Task to carry out>
Below is a listing; copy all of it exactly.

Provided data>
══════

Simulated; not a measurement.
{"formula": "Y3InO", "space_group": "Ama2", "property": "electric field gradients and quadrupole couplings", "method": {"name": "r²SCAN+rVV10", "program": "dft", "known_error": "In our tests on 74 crystals, 83 quadrupole couplings of various elements lay typically 10% from the measured ones, and within 25% four times in five, though small ones can be far off."}, "notes": ["The gradients are for atoms at rest. Vzz is the tensor's principal value of largest size. A coupling is the size of eQVzz/h, for the isotope's tabulated quadrupole moment Q (Stone, IAEA, INDC(NDS)-0833, 2021). A site's number counts its element's sites in the structure's order.", "Spin–orbit coupling is left out, which can move the gradients at and beside In. In our tests it moved some heavy elements' by next to nothing, and Bi's in Bi₂Se₃ by over half."], "caution": "Some of these results are doubtful; see the notes after them.", "values": {"sites": {"Y1": {"Vzz_1e21_V_per_m2": 4.29, "asymmetry": 0.73}, "Y2": {"Vzz_1e21_V_per_m2": 11.8, "asymmetry": 0.87}, "Y3": {"Vzz_1e21_V_per_m2": 9.26, "asymmetry": 0.58}, "In": {"Vzz_1e21_V_per_m2": -5.94, "asymmetry": 0.83, "Vzz_axis": "along a", "isotope": "115In", "quadrupole_coupling_size_MHz": 111, "highest_NQR_line_MHz": 17.4}, "O": {"Vzz_1e21_V_per_m2": -1.53, "asymmetry": 0.08, "isotope": "17O", "quadrupole_coupling_size_MHz": 0.95, "highest_NQR_line_MHz": 0.285}}}, "structure": {"cell": {"a": 5.349, "b": 11.062, "c": 8.576}, "sites": [["Y", "4b", 0.25, 0.1056, 0], ["Y", "4b", 0.25, 0.1094, 0.4083], ["Y", "4b", 0.25, 0.3924, 0.1969], ["In", "4b", 0.25, 0.3185, 0.6857], ["O", "4a", 0, 0, 0.5474]], "relaxed_in": "r²SCAN+rVV10", "starting_structure": "a calculated one from the Alexandria database"}, "ground_state": {"method": "r²SCAN+rVV10", "program": "dft", "energy_above_hull_meV_per_atom": 39, "magnetic_order": "none"}, "notes_on_the_results": {"notes": ["By Löwdin's projections, In's p orbital along the axis of Vzz holds 1.00 electrons, and the two across it 0.93 each on average. These counts move charge from anions to cations, so they compare only between sites with like neighbours, and to about 0.03 electron. In our tests an imbalance of under 0.2 electron followed the gradient poorly.", "At Y1, Y2, Y3 and O, a coarser mesh of k-points may change the gradient by up to a quarter, or by 0.04 × 10²¹ V/m² where it is small.", "Where the asymmetry is near 1, Vzz's sign and axis say little.", "The remaining notes are on the crystal's structure and ground state.", "The crystal lies 39 meV per atom above another structure of this formula, one built by analogy with a form of Pr₃InO, in space group Pm-3m."]}, "run_times": {"this_property": ["r²SCAN+rVV10 single point with electric field gradients, 2 runs (10 atoms): 23 s (720 k-points) and 36 s (1,600 k-points) on 16 vCPUs (AMD EPYC).", "r²SCAN+rVV10 single point (10 atoms, 360 k-points): 15 s on 16 vCPUs (AMD EPYC).", "Together these used 20 vCPU-minutes."]}}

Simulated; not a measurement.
{"formula": "Ba3CrSn2O9", "space_group": "C2/m", "property": "Bader charges", "method": {"name": "r²SCAN+U (U = 1 eV on Cr), with Bader's analysis of the density", "program": "our DFT code", "known_error": "In our tests on over 100 crystals, our DFT code's and VASP's mean charges of an element differed by 0.01 e in the median, and by about 0.3 e at most, in perchlorates, where our DFT code's match a calculation with all the electrons."}, "notes": ["Sites are numbered by element in the order of the structure's list, and are given only where an element's atoms differ by 0.05 e or more.", "A Bader charge is not an oxidation state: in a salt it's usually smaller, and in an alloy it also counts how the atoms share the space.", "Our own script averages the atoms' charges, and gives any maximum of the density on a bond between two like atoms of a non-metal or metalloid to those atoms.", "The values leave out spin–orbit coupling.", "The remaining notes are on the crystal's structure and ground state.", "r²SCAN+U can choose the wrong magnetic order, or give one to a crystal that really has none.", "With a U, an order of the d orbitals can distort a crystal far more than it really does."], "structure": {"cell": {"a": 9.989, "b": 5.724, "c": 7.039, "beta": 90.59}, "sites": [["Ba", "2a", 0, 0, 0], ["Ba", "4i", 0.3322, 0, 0.6633], ["Cr", "2c", 0, 0, 0.5], ["Sn", "4i", 0.3335, 0, 0.1722], ["O", "2b", 0, 0.5, 0], ["O", "4e", 0.25, 0.25, 0], ["O", "4i", 0.1665, 0, 0.3399], ["O", "8j", 0.0775, 0.2393, 0.6597]], "relaxed_in": "r²SCAN+U (U = 1 eV on Cr)", "starting_structure": "a calculated one, made by putting other elements into a structure from the Materials Project or the Crystallography Open Database and relaxing it with the learned potential PET-OMat"}, "values": {"mean_charges_e": {"Ba": 1.58, "Cr": 2.1, "Sn": 2.57, "O": -1.33}, "charges_of_unlike_sites_e": {"O1": -1.38, "O2": -1.39, "O3": -1.34, "O4": -1.29}, "mean_basin_volumes_Å3": {"Ba": 20.9, "Cr": 7.0, "Sn": 9.5, "O": 12.5}}, "ground_state": {"method": "r²SCAN+U", "program": "our DFT code", "energy_above_hull_meV_per_atom": 55, "magnetic_order": "antiferromagnetic"}, "notes_on_the_results": {"notes": ["The remaining notes are on the crystal's structure and ground state.", "The crystal's relaxation began in space group P-3m1 with 15 atoms in the primitive cell, and didn't keep that symmetry.", "In our tests on oxides of tetravalent or pentavalent Cr, so narrow a gap in r²SCAN with a U was typically a quarter of HSE06's. So it may be several times too narrow, though the only one that we could set against measurement was too wide."]}, "run_times": {"this_property": ["Our DFT code, r²SCAN+U single point with Bader charges (30 atoms, 120 k-points, spin-polarised): 72 s on 16 vCPUs (AMD EPYC)."]}}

══════

Answer for this exercise>
Simulated; not a measurement.
{"formula": "Y3InO", "space_group": "Ama2", "property": "electric field gradients and quadrupole couplings", "method": {"name": "r²SCAN+rVV10", "program": "dft", "known_error": "In our tests on 74 crystals, 83 quadrupole couplings of various elements lay typically 10% from the measured ones, and within 25% four times in five, though small ones can be far off."}, "notes": ["The gradients are for atoms at rest. Vzz is the tensor's principal value of largest size. A coupling is the size of eQVzz/h, for the isotope's tabulated quadrupole moment Q (Stone, IAEA, INDC(NDS)-0833, 2021). A site's number counts its element's sites in the structure's order.", "Spin–orbit coupling is left out, which can move the gradients at and beside In. In our tests it moved some heavy elements' by next to nothing, and Bi's in Bi₂Se₃ by over half."], "caution": "Some of these results are doubtful; see the notes after them.", "values": {"sites": {"Y1": {"Vzz_1e21_V_per_m2": 4.29, "asymmetry": 0.73}, "Y2": {"Vzz_1e21_V_per_m2": 11.8, "asymmetry": 0.87}, "Y3": {"Vzz_1e21_V_per_m2": 9.26, "asymmetry": 0.58}, "In": {"Vzz_1e21_V_per_m2": -5.94, "asymmetry": 0.83, "Vzz_axis": "along a", "isotope": "115In", "quadrupole_coupling_size_MHz": 111, "highest_NQR_line_MHz": 17.4}, "O": {"Vzz_1e21_V_per_m2": -1.53, "asymmetry": 0.08, "isotope": "17O", "quadrupole_coupling_size_MHz": 0.95, "highest_NQR_line_MHz": 0.285}}}, "structure": {"cell": {"a": 5.349, "b": 11.062, "c": 8.576}, "sites": [["Y", "4b", 0.25, 0.1056, 0], ["Y", "4b", 0.25, 0.1094, 0.4083], ["Y", "4b", 0.25, 0.3924, 0.1969], ["In", "4b", 0.25, 0.3185, 0.6857], ["O", "4a", 0, 0, 0.5474]], "relaxed_in": "r²SCAN+rVV10", "starting_structure": "a calculated one from the Alexandria database"}, "ground_state": {"method": "r²SCAN+rVV10", "program": "dft", "energy_above_hull_meV_per_atom": 39, "magnetic_order": "none"}, "notes_on_the_results": {"notes": ["By Löwdin's projections, In's p orbital along the axis of Vzz holds 1.00 electrons, and the two across it 0.93 each on average. These counts move charge from anions to cations, so they compare only between sites with like neighbours, and to about 0.03 electron. In our tests an imbalance of under 0.2 electron followed the gradient poorly.", "At Y1, Y2, Y3 and O, a coarser mesh of k-points may change the gradient by up to a quarter, or by 0.04 × 10²¹ V/m² where it is small.", "Where the asymmetry is near 1, Vzz's sign and axis say little.", "The remaining notes are on the crystal's structure and ground state.", "The crystal lies 39 meV per atom above another structure of this formula, one built by analogy with a form of Pr₃InO, in space group Pm-3m."]}, "run_times": {"this_property": ["r²SCAN+rVV10 single point with electric field gradients, 2 runs (10 atoms): 23 s (720 k-points) and 36 s (1,600 k-points) on 16 vCPUs (AMD EPYC).", "r²SCAN+rVV10 single point (10 atoms, 360 k-points): 15 s on 16 vCPUs (AMD EPYC).", "Together these used 20 vCPU-minutes."]}}

Simulated; not a measurement.
{"formula": "Ba3CrSn2O9", "space_group": "C2/m", "property": "Bader charges", "method": {"name": "r²SCAN+U (U = 1 eV on Cr), with Bader's analysis of the density", "program": "our DFT code", "known_error": "In our tests on over 100 crystals, our DFT code's and VASP's mean charges of an element differed by 0.01 e in the median, and by about 0.3 e at most, in perchlorates, where our DFT code's match a calculation with all the electrons."}, "notes": ["Sites are numbered by element in the order of the structure's list, and are given only where an element's atoms differ by 0.05 e or more.", "A Bader charge is not an oxidation state: in a salt it's usually smaller, and in an alloy it also counts how the atoms share the space.", "Our own script averages the atoms' charges, and gives any maximum of the density on a bond between two like atoms of a non-metal or metalloid to those atoms.", "The values leave out spin–orbit coupling.", "The remaining notes are on the crystal's structure and ground state.", "r²SCAN+U can choose the wrong magnetic order, or give one to a crystal that really has none.", "With a U, an order of the d orbitals can distort a crystal far more than it really does."], "structure": {"cell": {"a": 9.989, "b": 5.724, "c": 7.039, "beta": 90.59}, "sites": [["Ba", "2a", 0, 0, 0], ["Ba", "4i", 0.3322, 0, 0.6633], ["Cr", "2c", 0, 0, 0.5], ["Sn", "4i", 0.3335, 0, 0.1722], ["O", "2b", 0, 0.5, 0], ["O", "4e", 0.25, 0.25, 0], ["O", "4i", 0.1665, 0, 0.3399], ["O", "8j", 0.0775, 0.2393, 0.6597]], "relaxed_in": "r²SCAN+U (U = 1 eV on Cr)", "starting_structure": "a calculated one, made by putting other elements into a structure from the Materials Project or the Crystallography Open Database and relaxing it with the learned potential PET-OMat"}, "values": {"mean_charges_e": {"Ba": 1.58, "Cr": 2.1, "Sn": 2.57, "O": -1.33}, "charges_of_unlike_sites_e": {"O1": -1.38, "O2": -1.39, "O3": -1.34, "O4": -1.29}, "mean_basin_volumes_Å3": {"Ba": 20.9, "Cr": 7.0, "Sn": 9.5, "O": 12.5}}, "ground_state": {"method": "r²SCAN+U", "program": "our DFT code", "energy_above_hull_meV_per_atom": 55, "magnetic_order": "antiferromagnetic"}, "notes_on_the_results": {"notes": ["The remaining notes are on the crystal's structure and ground state.", "The crystal's relaxation began in space group P-3m1 with 15 atoms in the primitive cell, and didn't keep that symmetry.", "In our tests on oxides of tetravalent or pentavalent Cr, so narrow a gap in r²SCAN with a U was typically a quarter of HSE06's. So it may be several times too narrow, though the only one that we could set against measurement was too wide."]}, "run_times": {"this_property": ["Our DFT code, r²SCAN+U single point with Bader charges (30 atoms, 120 k-points, spin-polarised): 72 s on 16 vCPUs (AMD EPYC)."]}}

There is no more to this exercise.